== YOUR TASK ==
From the data below, copy out every line in which the word "neighbors" occurs.

== MATERIAL SUPPLIED ==

{"formula": "Al-doped polar orthorhombic HfO₂ (Pca2₁) with Al on 18.8% of cation sites and charge-compensating vacancies on 4.69% of O sites", "case": "zero stress, single Hf₂₆Al₆O₆₁ SQS, homogeneous polarization switching via Pbcm, O ions crossing the cation planes", "xc": "DFT-LDA", "remark": "the same calculation in r2SCAN+rVV10 missed its lab check; the polar phase is strongly distorted; real films switch at far lower fields", "intrinsic coercive field from the path's steepest slope (forward) [MV/cm]": 19.1, "intrinsic coercive field from the path's steepest slope (backward) [MV/cm]": 21.0}
{"formula": "La-doped polar orthorhombic Hf₀.₅Zr₀.₅O₂ (Pca2₁) with La on 6.25% of cation sites and charge-compensating vacancies on 1.56% of O sites", "case": "biaxially strained (+1%) (111) film, single Hf₁₅Zr₁₅La₂O₆₃ SQS, coherent polarization reversal by exchange of the polar and nonpolar spacer layers", "xc": "GGA-PBEsol", "remark": "the same calculation in r2SCAN+rVV10 missed its lab check; real films switch at far lower fields", "intrinsic coercive field from the path's steepest slope (forward) [MV/cm]": 9.4, "intrinsic coercive field from the path's steepest slope (backward) [MV/cm]": 4.7}
{"formula": "Ta-substituted orthorhombic Pca2_1 HfO₂ (Ta on 12.5% of cation sites) compensated by vacancies on 3.12% of cation sites", "case": "zero external stress, one special quasi-random Hf₂₇Ta₄O₆₄ cell, domain-wall-free switching with interchange of the spacer and polar layers", "xc": "GGA-PBEsol", "remark": "the same calculation in r2SCAN+rVV10 missed its lab check; real films switch at far lower fields", "intrinsic coercive field from the path's steepest slope (forward) [MV/cm]": 11.4, "intrinsic coercive field from the path's steepest slope (backward) [MV/cm]": 17.1}
{"formula": "Be-doped polar orthorhombic ZrO₂ (Pca2₁) with Be on 3.12% of cation sites and charge-compensating vacancies on 1.56% of O sites", "case": "zero external stress, one special quasi-random Zr₃₁BeO₆₃ cell, domain-wall-free switching with interchange of the spacer and polar layers", "xc": "DFT-LDA", "remark": "the same calculation in r2SCAN+rVV10 missed its lab check; real films switch at far lower fields", "intrinsic coercive field from the path's steepest slope (forward) [MV/cm]": 6.7, "intrinsic coercive field from the path's steepest slope (backward) [MV/cm]": 8.0}
{"formula": "Pca2₁ HfO₂", "case": "coherent (nucleation-free) switching through Pbcm, oxygen shifting across the cation planes, (111) film, -3% biaxial strain", "xc": "DFT-LDA", "remark": "the same calculation in r2SCAN+rVV10 missed its lab check; real films switch at far lower fields", "intrinsic coercive field from the path's steepest slope (forward) [MV/cm]": 15.8, "intrinsic coercive field from the path's steepest slope (backward) [MV/cm]": 15.9}
{"formula": "lutetium-doped wurtzite Al₀.₇₅Sc₀.₂₅N (8.33% of cation sites)", "case": "zero external stress, single Al₃₂Sc₁₂Lu₄N₄₈ SQS cell, concerted ferroelectric switching via layered hexagonal geometry", "xc": "r2SCAN+rVV10", "remark": "this method missed its lab check; real films switch at far lower fields", "intrinsic coercive field from the path's steepest slope (forward) [MV/cm]": 15.6, "intrinsic coercive field from the path's steepest slope (backward) [MV/cm]": 13.9}
{"formula": "polar orthorhombic (Pca21) Hf0.5Zr0.5O2 with Ga on 6.25% of the cation sites and compensating vacancies on 1.56% of the O sites", "case": "(111) film at 0% biaxial strain, one quasi-random Hf15Zr15Ga2O63 cell, uniform polarization reversal with the polar and spacer layers swapping roles", "xc": "r2SCAN meta-GGA", "remark": "the same calculation in r2SCAN+rVV10 missed its lab check; real films switch at far lower fields", "intrinsic coercive field from the path's steepest slope (forward) [MV/cm]": 8.8, "intrinsic coercive field from the path's steepest slope (backward) [MV/cm]": 6.3}
{"formula": "Mg/Ti co-substituted wurtzite GaN with cation-site fractions of 12.5% Mg and 12.5% Ti", "case": "zero external stress, single Ga₃₆Mg₆Ti₆N₄₈ SQS cell, concerted ferroelectric switching via layered hexagonal geometry", "xc": "r2SCAN+rVV10", "remark": "this method missed its lab check; real films switch at far lower fields", "intrinsic coercive field from the path's steepest slope (forward) [MV/cm]": 27.5, "intrinsic coercive field from the path's steepest slope (backward) [MV/cm]": 28.4}
{"formula": "Zn/Si co-substituted wurtzite AlN with cation-site fractions of 8.33% Zn and 8.33% Si", "case": "(0001) epitaxial film, biaxial strain of +1%, alloy modelled by one Al₄₀Zn₄Si₄N₄₈ SQS, spatially uniform P reversal passing through hexagonal BN-like layers", "xc": "DFT-LDA", "remark": "the same calculation in r2SCAN+rVV10 missed its lab check; real films switch at far lower fields", "intrinsic coercive field from the path's steepest slope (forward) [MV/cm]": 32.8, "intrinsic coercive field from the path's steepest slope (backward) [MV/cm]": 33.5}
{"formula": "Pca2₁ HfO₂ with La on 12.5% and W on 6.25% of the cation sites", "case": "zero external stress, one special quasi-random Hf₂₆La₄W₂O₆₄ cell, domain-wall-free switching with interchange of the spacer and polar layers", "xc": "r2SCAN+rVV10", "remark": "this method missed its lab check; another path to the same state is lower; real films switch at far lower fields", "intrinsic coercive field from the path's steepest slope (forward) [MV/cm]": 11.2, "intrinsic coercive field from the path's steepest slope (backward) [MV/cm]": 7.4}

LAK ΔSCF on r²SCAN geometries predicts that an O atom (neighbours Ga at 1.87 Å (which has 4 O), Zn at 2.04 Å (4 O), In at 2.25 Å (6 O), In at 2.25 Å (5 O); 3.89 Å from the defect) at an O vacancy holding one H (charge -1; as H on metal; the missing O was bonded to 2 In and 2 Zn; nearest metals Zn at 2.1 Å, In at 2.2 Å, In at 2.3 Å, Zn at 2.3 Å and Ga at 3.4 Å) in low-density non-crystalline InGaZnO₄ (mass density 5.24 g/cm³) (remark: not checked against measurements; a learned potential made the glass; it may ionize in a larger cell; metals trap two of the electrons, and in HSE06 such forms are almost never as stable as charge +1; without the cell's charged background, about 0.2 eV higher per unit of positive charge) has a ΔBE(O 1s) relative to the O mean in the defect-free film of -0.13 eV.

Simulation summary

## zinc-blende InAs
DFT (PBEsol) results
lattice parameter a: 6.092 angstrom
volumetric mass density: 5.575 g/cc
average nearest-neighbour interatomic distance: 2.638 angstrom
shortest interatomic distance: 2.638 angstrom
measured: a = 6.058 Å (298 K), density = 5.66 g/cm³ (given as specific gravity)

## Au5Ca in F-43m
DFT (PBEsol) results
lattice parameter a: 7.720 angstrom
measured: a = 7.747 Å (C15b)

## GeSiS4 in I-4, As substitutional on S (As_S), 1 in 20
DFT (PBEsol) results
lattice parameter a: 5.501 angstrom
c-axis length: 8.948 angstrom
⟨dNN⟩ (dopant site, 2-fold coordination): 2.396 angstrom
per-atom volume change ΔV/V0: -0.035 %

## Y2Ca2CAs2 in P-6m2
DFT (PBEsol) results
lattice parameter a: 4.161 angstrom
c-axis length: 11.76 angstrom

## Nb3In in Pm-3n
DFT (PBEsol) results
lattice parameter a: 5.259 angstrom
volumetric mass density: 8.986 g/cc
average nearest-neighbour interatomic distance: 2.707 angstrom
average distance from In to its 12 nearest neighbors: 2.940 angstrom
measured: a = 5.303 Å (A15)

## BiSbS3 in P2_1/m
PBE+D3(BJ) results
lattice parameter a: 6.903 angstrom
lattice parameter b: 3.944 angstrom
c-axis length: 9.394 angstrom
volumetric mass density: 5.720 g/cc
average nearest-neighbour interatomic distance: 2.666 angstrom
interaxial angle β in the conventional cell: 104.2 °

## In2CdSe4 in I-42m
DFT (PBEsol) results
lattice parameter a: 5.764 angstrom
c-axis length: 11.74 angstrom
volumetric mass density: 5.601 g/cc
average nearest-neighbour interatomic distance: 2.612 angstrom
shortest interatomic distance: 2.605 angstrom
measured: In2CdSe4 (tetragonal pseudocubic, P-42m): density = 5.54 g/cm³

## cubic Laves phase Cu2Mg
DFT (LDA) results
lattice parameter a: 6.854 angstrom
volumetric mass density: 6.247 g/cc
average nearest-neighbour interatomic distance: 2.563 angstrom
average distance from Cu to its 6 nearest neighbors: 2.423 angstrom
measured: a = 7.027 Å (C15 Cu2Mg type), density = 5.76 g/cm³ (single crystal, 298 K)

## NaSb2 in Fd-3m
DFT (r2SCAN) results
lattice parameter a: 8.977 angstrom

## Nb6AlSb in Pm-3, Pb substituting for Al, 12.5% Pb
DFT (PBEsol) results
lattice parameter a: 5.203 angstrom
⟨dNN⟩ (dopant site, 12-fold coordination): 2.990 angstrom
per-atom volume change ΔV/V0: 0.618 %

## C40 VSi2 in P6_222
DFT (PBEsol) results
lattice parameter a: 4.521 angstrom
c-axis length: 6.322 angstrom
volumetric mass density: 4.767 g/cc
average nearest-neighbour interatomic distance: 2.472 angstrom
shortest interatomic distance: 2.465 angstrom
measured: a = 4.56, c = 6.36 Å (C40), density = 4.71 g/cm³ (CrSi2 type, X-ray density)

## Al3In in P6_3/mmc
DFT (PBE) results
lattice parameter a: 5.925 angstrom
c-axis length: 5.141 angstrom
volumetric mass density: 4.159 g/cc
average nearest-neighbour interatomic distance: 2.887 angstrom
shortest interatomic distance: 2.862 angstrom

## TiZr2HfN4 in Pmm2
DFT (r2SCAN) results
lattice parameter a: 3.175 angstrom
lattice parameter b: 4.502 angstrom
c-axis length: 6.358 angstrom

## Ga2In2As3Sb in R3m
DFT (PBEsol) results
lattice parameter a: 4.233 angstrom
c-axis length: 41.73 angstrom

## Sb4Se3Te3 in P-1, P substitutional on Se (P_Se) (6-fold site), 1 in 9
PBE+D3(BJ) results
lattice parameter a: 4.108 angstrom
lattice parameter b: 7.073 angstrom
c-axis length: 10.01 angstrom
⟨dNN⟩ (dopant site, 6-fold coordination): 2.879 angstrom
per-atom volume change ΔV/V0: -1.898 %

## CuPt-type Ga2AsSb
DFT (PBEsol) results
lattice parameter a: 4.168 angstrom
c-axis length: 20.44 angstrom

Simulation summary

compound & space group & functional & volume [Å³/atom] \\
\hline
FeAl2 & Fddd & r2SCAN meta-GGA & 14.2 \\
MgGe2Se5 & I4/mmm & r2SCAN+rVV10 & 21.5 \\
orthorhombic Sr15Ni5O24 & Pmmm & r2SCAN meta-GGA & 14.0 \\
orthorhombic TaCoSi2 & Pnma & r2SCAN meta-GGA & 12.8 \\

According to DFT-r2SCAN, Mn2Pd9Zn (P4/mmm) has an elastic constant (C11) of 198 GPa, an elastic constant (C12) of 148 GPa, an elastic constant (C13) of 146 GPa, an elastic constant (C33) of 198 GPa, an elastic constant (C44) of 77.1 GPa and an elastic constant (C66) of 75.5 GPa. At the DFT-r2SCAN level, tetragonal In7PtBa2 (P-4m2, #115) shows a formation energy of -0.54 eV per atom. According to DFT-r2SCAN, monoclinic PdHf2Sb (P21/m, #11) has an electrons per atom (filled shells, Hf 5d) of 3.0, a band centre from the Fermi level (filled shells, Hf 5d) of -2.37 eV, an electrons per atom (filled shells, Pd 4d) of 9.1, a band centre from the Fermi level (filled shells, Pd 4d) of -4.23 eV, an electrons per atom (filled shells, Sb 5s) of 1.5 and a band centre from the Fermi level (filled shells, Sb 5s) of -10.64 eV. According to DFT-r2SCAN, trigonal Al3Ca3SbSi2O14 (P321, #150) has a gap slope with pressure of 46.2 meV/GPa, a calculated gap slope with log volume of -5.38 eV, a calculated least direct gap slope with log volume of -5.02 eV and a hydrostatic bulk modulus of 117 GPa. According to r2SCAN+U, triclinic NiCaP2O7 (P-1, #2) has an electrons per atom (filled shells, Ni 3d) of 8.2, a band centre from the valence band top (filled shells, Ni 3d) of -2.30 eV, an electrons per atom (filled shells, P 3p) of 1.1, a band centre from the valence band top (filled shells, P 3p) of -5.43 eV, an electrons per atom (filled shells, O 2p) of 5.1 and a band centre from the valence band top (filled shells, O 2p) of -3.05 eV. According to DFT-r2SCAN, orthorhombic IrRu5Hf6 (Immm, #71) has an electrons per atom (filled shells, Hf 5d) of 2.9, a band centre from the Fermi level (filled shells, Hf 5d) of -3.45 eV, an electrons per atom (filled shells, Ru 4d) of 7.4, a band centre from the Fermi level (filled shells, Ru 4d) of -3.16 eV, an electrons per atom (filled shells, Ir 5d) of 7.9 and a band centre from the Fermi level (filled shells, Ir 5d) of -4.02 eV. According to DFT-r2SCAN, orthorhombic InNa2 (C2221, #20) has an electrons per atom (filled shells, In 5s) of 1.4, a band centre from the Fermi level (filled shells, In 5s) of -4.93 eV, an electrons per atom (filled shells, In 5p) of 2.6 and a band centre from the Fermi level (filled shells, In 5p) of -1.57 eV. At the DFT-r2SCAN level, orthorhombic NiHf2N (Cmcm, #63) shows a width of hyperbolic range of 0.00 eV and a mean interband ε2 from 800 to 2500 nm of 31. At the DFT-r2SCAN level, cubic ZrSc6Se8 (Fm-3m, #225) shows a nearest neighbours (Sc–Se) of 2.71 Å and a nearest neighbours (Zr–Se) of 2.77 Å. At the r2SCAN+rVV10 level, AuSn2SeS3 (R-3m) shows a formation energy of -0.33 eV per atom. At the r2SCAN+U shifted to the HSE06 gap level, monoclinic Na5LiNi2C2O14P2 (Pm, #6) shows a refractive index at long wavelengths of 1.59, an electronic permittivity of 2.54, a refractive index at 589 nm of 1.61, a birefringence at long wavelengths of 0.080, a birefringence at 589 nm of 0.084 and a Abbe number of 59. At the DFT-r2SCAN level, monoclinic Zr2HfSc8 (C2/m, #12) shows a mean Bader charge (Sc) of 0.61 e, a mean Bader charge (Hf) of -1.88 e and a mean Bader charge (Zr) of -1.49 e. According to DFT-r2SCAN, tetragonal AlIr4Ca2Si3 (P-4m2, #115) has an elastic constant (C11) of 241 GPa, an elastic constant (C12) of 115 GPa, an elastic constant (C13) of 128 GPa, an elastic constant (C33) of 226 GPa, an elastic constant (C44) of 56.0 GPa and an elastic constant (C66) of 86.1 GPa. According to r2SCAN+rVV10, triclinic C10H12S4 (P-1, #2) has a formation energy of 0.00 eV per atom. At the DFT-r2SCAN level, hexagonal Nb2SrBa3O9 (P63/mmc, #194) shows an electrons per atom (filled shells, Ba 5p) of 5.9, a band centre from the valence band top (filled shells, Ba 5p) of -11.07 eV, an electrons per atom (filled shells, Nb 4d) of 2.6, a band centre from the valence band top (filled shells, Nb 4d) of -3.27 eV, an electrons per atom (filled shells, O 2p) of 5.1 and a band centre from the valence band top (filled shells, O 2p) of -1.82 eV. At the r2SCAN+U level, tetragonal WMnZnO6 (P42nm, #102) shows a Neel temperature of 37 K, a mean field temperature of 48 K, a Curie Weiss temperature of 8.6 K, a magnon bandwidth of 11 meV and a fastest magnon speed of 2.5 km/s. According to DFT-r2SCAN, cubic IrBaGe (P213, #198) has a states at the Fermi level of 0.70 per eV per atom. According to r2SCAN+rVV10, hexagonal CeCsSe2 (P63/mmc, #194) has an electrons per atom (filled shells, Cs 5p) of 6.0, a band centre from the valence band top (filled shells, Cs 5p) of -9.40 eV, an electrons per atom (filled shells, Ce 5d) of 1.7, an electrons per atom (filled shells, Ce 4f) of 1.2, a band centre from the valence band top (filled shells, Ce 4f) of -0.24 eV and an electrons per atom (filled shells, Se 4p) of 4.8. According to DFT-r2SCAN, trigonal Lu3As2Se (P-3m1, #164) has a unscreened plasma energy of free electrons of 4.20 eV, a least unscreened plasma energy over polarisations of 3.53 eV, a lowest plasmon of 1.43 eV, a width of clear window above plasmon of 0.41 eV, a sunlight absorbed by an opaque piece of 58 % and a daylight through a 10 nm film of 60 %. At the DFT-r2SCAN level, CaLa4Ir2 (Ima2) shows a calculated band gap with spin-orbit coupling of 0.00 eV. At the r2SCAN+U level, monoclinic CrP4O12 (P21, #4) shows a net magnetic moment of 0.12 μB per atom. According to r2SCAN+rVV10, Cs2Pd3S4 (Fmmm) has a mean electron effective mass of 1.30 electron masses. At the r2SCAN+rVV10 level, wurtzite HgTe (P63mc) shows a volume of 34.8 Å³ per atom. Experiment gives HgTe (F-43m) a volume of 33.50 Å³/atom (diffraction). At the DFT-r2SCAN level, tetragonal Ni9Mn2Mg (P4/mmm, #123) shows a net magnetic moment of 0.99 μB per atom.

Within r2SCAN meta-GGA, amorphous Ti57W43 (remark: a learned potential made the glass) is found to have a density of 10.57 g/cm³, a mean coordination of 12.7, a mean bond length of 2.898 Å and a formation energy of 0.191 eV/atom.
The 121Sb Mössbauer spectrum of Ca2GaSbSe5 (space group Cmc21) was studied in r2SCAN+rVV10, where its isomer shift against InSb (Sb) equals -7.63 mm/s, its quadrupole coupling (Sb) equals 3.23 mm/s, its field gradient Vzz (Sb) equals -7.36 ×10²¹ V/m² and its field gradient's asymmetry (Sb) equals 0.27.

Within r2SCAN, Sb-121 Moessbauer spectrometry of NiY2Sb (space group Amm2) is found to have an isomer shift against InSb (Sb) of 2.00 mm/s, a quadrupole coupling (Sb) of 2.80 mm/s, a field gradient Vzz (Sb) of -6.39 ×10²¹ V/m² and a field gradient's asymmetry (Sb) of 0.28.

Sb-121 Moessbauer spectrometry of Au3Pr3Sb4 (space group I-43d) was studied in r2SCAN+rVV10, where its isomer shift against InSb (Sb) equals 0.42 mm/s, its quadrupole coupling (Sb) equals 10.22 mm/s, its field gradient Vzz (Sb) equals -23.3 ×10²¹ V/m² and its field gradient's asymmetry (Sb) equals 0.00.

The 121Sb Mössbauer spectrum of Sc6Mg5Sb (space group Cmmm) was studied in r2SCAN, where its isomer shift against InSb (Sb) equals 1.37 mm/s, its quadrupole coupling (Sb) equals 0.82 mm/s, its field gradient Vzz (Sb) equals -1.87 ×10²¹ V/m² and its field gradient's asymmetry (Sb) equals 0.92.

Within r2SCAN, Sb-121 Moessbauer spectrometry of SbO2F (space group C2/c) is found to have an isomer shift against InSb (Sb) of 7.85 mm/s, a quadrupole coupling (Sb) of -16.24 mm/s, a field gradient Vzz (Sb) of 37.0 ×10²¹ V/m² and a field gradient's asymmetry (Sb) of 0.05.

Sb-121 Moessbauer spectrometry of GaMg2SbN4 (space group Pmn2_1) was studied in r2SCAN, where its isomer shift against InSb (Sb) equals 4.65 mm/s, its quadrupole coupling (Sb) equals -1.21 mm/s, its field gradient Vzz (Sb) equals 2.76 ×10²¹ V/m² and its field gradient's asymmetry (Sb) equals 0.82.

Within r2SCAN, Sb-121 Moessbauer spectrometry of ZnPt9Sb2 (space group P4/mmm) is found to have an isomer shift against InSb (Sb) of 0.61 mm/s, a quadrupole coupling (Sb) of -0.87 mm/s, a field gradient Vzz (Sb) of 1.98 ×10²¹ V/m² and a field gradient's asymmetry (Sb) of 0.00.

Sb-121 Moessbauer spectrometry of Cu2Sc2Sb (space group P4/mbm) was studied in r2SCAN, where its isomer shift against InSb (Sb) equals 1.92 mm/s, its quadrupole coupling (Sb) equals 5.73 mm/s, its field gradient Vzz (Sb) equals -13.1 ×10²¹ V/m² and its field gradient's asymmetry (Sb) equals 0.00.

Sb-121 Moessbauer spectrometry of Ni3Mg2Sb (space group R-3m) was studied in r2SCAN, where its isomer shift against InSb (Sb) equals 2.70 mm/s, its quadrupole coupling (Sb) equals 5.10 mm/s, its field gradient Vzz (Sb) equals -11.6 ×10²¹ V/m² and its field gradient's asymmetry (Sb) equals 0.00.

Sb-121 Moessbauer spectrometry of TlRbCsSb (space group Imm2) was studied in r2SCAN+rVV10, where its isomer shift against InSb (Sb) equals -0.03 mm/s, its quadrupole coupling (Sb) equals -0.23 mm/s, its field gradient Vzz (Sb) equals 0.53 ×10²¹ V/m² and its field gradient's asymmetry (Sb) equals 0.75.

The 121Sb Mössbauer spectrum of NbSbF10 (space group P-1) was studied in r2SCAN+rVV10, where its isomer shift against InSb (Sb) equals 9.87 mm/s, its quadrupole coupling (Sb) equals 4.05 mm/s, its field gradient Vzz (Sb) equals -9.23 ×10²¹ V/m² and its field gradient's asymmetry (Sb) equals 0.71.

Within r2SCAN+rVV10, the 121Sb Mössbauer spectrum of Sb(SeO3)F (space group P21/m) is found to have an isomer shift against InSb (Sb) of -6.63 mm/s, a quadrupole coupling (Sb) of 15.43 mm/s, a field gradient Vzz (Sb) of -35.2 ×10²¹ V/m² and a field gradient's asymmetry (Sb) of 0.18.

Within r2SCAN+rVV10, Sb-121 Moessbauer spectrometry of Ag2SbS3 (space group Imm2) is found to have an isomer shift against InSb (Sb) of -2.08 mm/s, a quadrupole coupling (Sb) of -4.95 mm/s, a field gradient Vzz (Sb) of 11.3 ×10²¹ V/m² and a field gradient's asymmetry (Sb) of 0.97.

Sb-121 Moessbauer spectrometry of ZnMnSb (space group P2_1/m) was studied in r2SCAN, where its isomer shift against InSb (Sb) equals 0.31 mm/s, its quadrupole coupling (Sb) equals 4.17 mm/s, its field gradient Vzz (Sb) equals -9.51 ×10²¹ V/m² and its field gradient's asymmetry (Sb) equals 0.83.

Sb-121 Moessbauer spectrometry of HfFe2Sb (space group P6_3/mmc) was studied in r2SCAN, where its isomer shift against InSb (Sb) equals 2.90 mm/s, its quadrupole coupling (Sb) equals -2.52 mm/s, its field gradient Vzz (Sb) equals 5.76 ×10²¹ V/m² and its field gradient's asymmetry (Sb) equals 0.17.

Sb-121 Moessbauer spectrometry of InCs3Sb2 (space group Ibam) was studied in r2SCAN+rVV10, where its isomer shift against InSb (Sb) equals 0.34 mm/s, its quadrupole coupling (Sb) equals 11.52 mm/s, its field gradient Vzz (Sb) equals -26.3 ×10²¹ V/m² and its field gradient's asymmetry (Sb) equals 0.20.

Sb-121 Moessbauer spectrometry of BiRb2SbO4 (space group C2) was studied in r2SCAN, where its isomer shift against InSb (Sb) equals -0.94 mm/s, its quadrupole coupling (Sb) equals 16.71 mm/s, its field gradient Vzz (Sb) equals -38.1 ×10²¹ V/m² and its field gradient's asymmetry (Sb) equals 0.60.

Within r2SCAN, the 121Sb Mössbauer spectrum of Au2SiSb (space group R-3m) is found to have an isomer shift against InSb (Sb) of -2.89 mm/s, a quadrupole coupling (Sb) of 1.42 mm/s, a field gradient Vzz (Sb) of -3.25 ×10²¹ V/m² and a field gradient's asymmetry (Sb) of 0.00.

Sb-121 Moessbauer spectrometry of AlV6Sb (space group Pm-3) was studied in r2SCAN, where its isomer shift against InSb (Sb) equals 3.27 mm/s and its quadrupole coupling (Sb) equals 0.00 mm/s.

Within r2SCAN, Sb-121 Moessbauer spectrometry of In3Ni12Sb (space group P4/mmm) is found to have an isomer shift against InSb (Sb) of 2.84 mm/s, a quadrupole coupling (Sb) of -0.63 mm/s, a field gradient Vzz (Sb) of 1.44 ×10²¹ V/m² and a field gradient's asymmetry (Sb) of 0.00.

Sb-121 Moessbauer spectrometry of Zn5Rh6Sb (space group Immm) was studied in r2SCAN, where its isomer shift against InSb (Sb) equals 3.53 mm/s, its quadrupole coupling (Sb) equals 0.89 mm/s, its field gradient Vzz (Sb) equals -2.03 ×10²¹ V/m² and its field gradient's asymmetry (Sb) equals 0.29.

Within r2SCAN, the 121Sb Mössbauer spectrum of Rh2BiSb (space group P-6m2) is found to have an isomer shift against InSb (Sb) of 1.01 mm/s, a quadrupole coupling (Sb) of -3.34 mm/s, a field gradient Vzz (Sb) of 7.63 ×10²¹ V/m² and a field gradient's asymmetry (Sb) of 0.00.

Within r2SCAN+rVV10, the 121Sb Mössbauer spectrum of Sb2Se3 (space group R-3c) is found to have an isomer shift against InSb (Sb) of -7.31 mm/s, a quadrupole coupling (Sb) of 1.84 mm/s, a field gradient Vzz (Sb) of -4.19 ×10²¹ V/m² and a field gradient's asymmetry (Sb) of 0.00.

Sb-121 Moessbauer spectrometry of RbSbAs2O8 (space group P-3) was studied in r2SCAN, where its isomer shift against InSb (Sb) equals 8.78 mm/s, its quadrupole coupling (Sb) equals 0.61 mm/s, its field gradient Vzz (Sb) equals -1.40 ×10²¹ V/m² and its field gradient's asymmetry (Sb) equals 0.00.

Within r2SCAN+rVV10, Sb-121 Moessbauer spectrometry of La6Sb2As3Te (space group C2/m) is found to have an isomer shift against InSb (Sb) of 1.06 mm/s, a quadrupole coupling (Sb) of -0.28 mm/s, a field gradient Vzz (Sb) of 0.65 ×10²¹ V/m² and a field gradient's asymmetry (Sb) of 0.22.

Within r2SCAN, Sb-121 Moessbauer spectrometry of zinc antimonate (ZnSb2O6) (space group P-31m) is found to have an isomer shift against InSb (Sb) of 7.94 mm/s, a quadrupole coupling (Sb) of -2.75 mm/s, a field gradient Vzz (Sb) of 6.28 ×10²¹ V/m² and a field gradient's asymmetry (Sb) of 0.00.

Sb-121 Moessbauer spectrometry of Bi2Y5Sb2 (space group Cmce) was studied in r2SCAN+rVV10, where its isomer shift against InSb (Sb) equals 1.54 mm/s, its quadrupole coupling (Sb) equals -1.37 mm/s, its field gradient Vzz (Sb) equals 3.12 ×10²¹ V/m² and its field gradient's asymmetry (Sb) equals 0.43.

Within r2SCAN, Sb-121 Moessbauer spectrometry of InAu6SrSb2 (space group Cmcm) is found to have an isomer shift against InSb (Sb) of -1.20 mm/s, a quadrupole coupling (Sb) of 4.34 mm/s, a field gradient Vzz (Sb) of -9.91 ×10²¹ V/m² and a field gradient's asymmetry (Sb) of 0.23.

Within r2SCAN+rVV10, the 121Sb Mössbauer spectrum of ZnInSb (space group Pnma) is found to have an isomer shift against InSb (Sb) of -0.28 mm/s, a quadrupole coupling (Sb) of -1.80 mm/s, a field gradient Vzz (Sb) of 4.11 ×10²¹ V/m² and a field gradient's asymmetry (Sb) of 0.23.

Within r2SCAN, Sb-121 Moessbauer spectrometry of Sr2Sb2O2Se3 (space group C2/m) is found to have an isomer shift against InSb (Sb) of -5.38 mm/s, a quadrupole coupling (Sb) of 9.78 mm/s, a field gradient Vzz (Sb) of -22.3 ×10²¹ V/m² and a field gradient's asymmetry (Sb) of 0.07.

Sb-121 Moessbauer spectrometry of Y3Sb2Se (space group P-3m1) was studied in r2SCAN+rVV10, where its isomer shift against InSb (Sb) equals 1.62 mm/s, its quadrupole coupling (Sb) equals -0.65 mm/s, its field gradient Vzz (Sb) equals 1.49 ×10²¹ V/m² and its field gradient's asymmetry (Sb) equals 0.00.

Within r2SCAN+rVV10, Sb-121 Moessbauer spectrometry of Sn3Cs2Sb2S10 (space group P2_1/c) is found to have an isomer shift against InSb (Sb) of -4.31 mm/s, a quadrupole coupling (Sb) of 11.80 mm/s, a field gradient Vzz (Sb) of -26.9 ×10²¹ V/m² and a field gradient's asymmetry (Sb) of 0.35.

== WRITTEN ANSWER ==
average distance from In to its 12 nearest neighbors: 2.940 angstrom
average distance from Cu to its 6 nearest neighbors: 2.423 angstrom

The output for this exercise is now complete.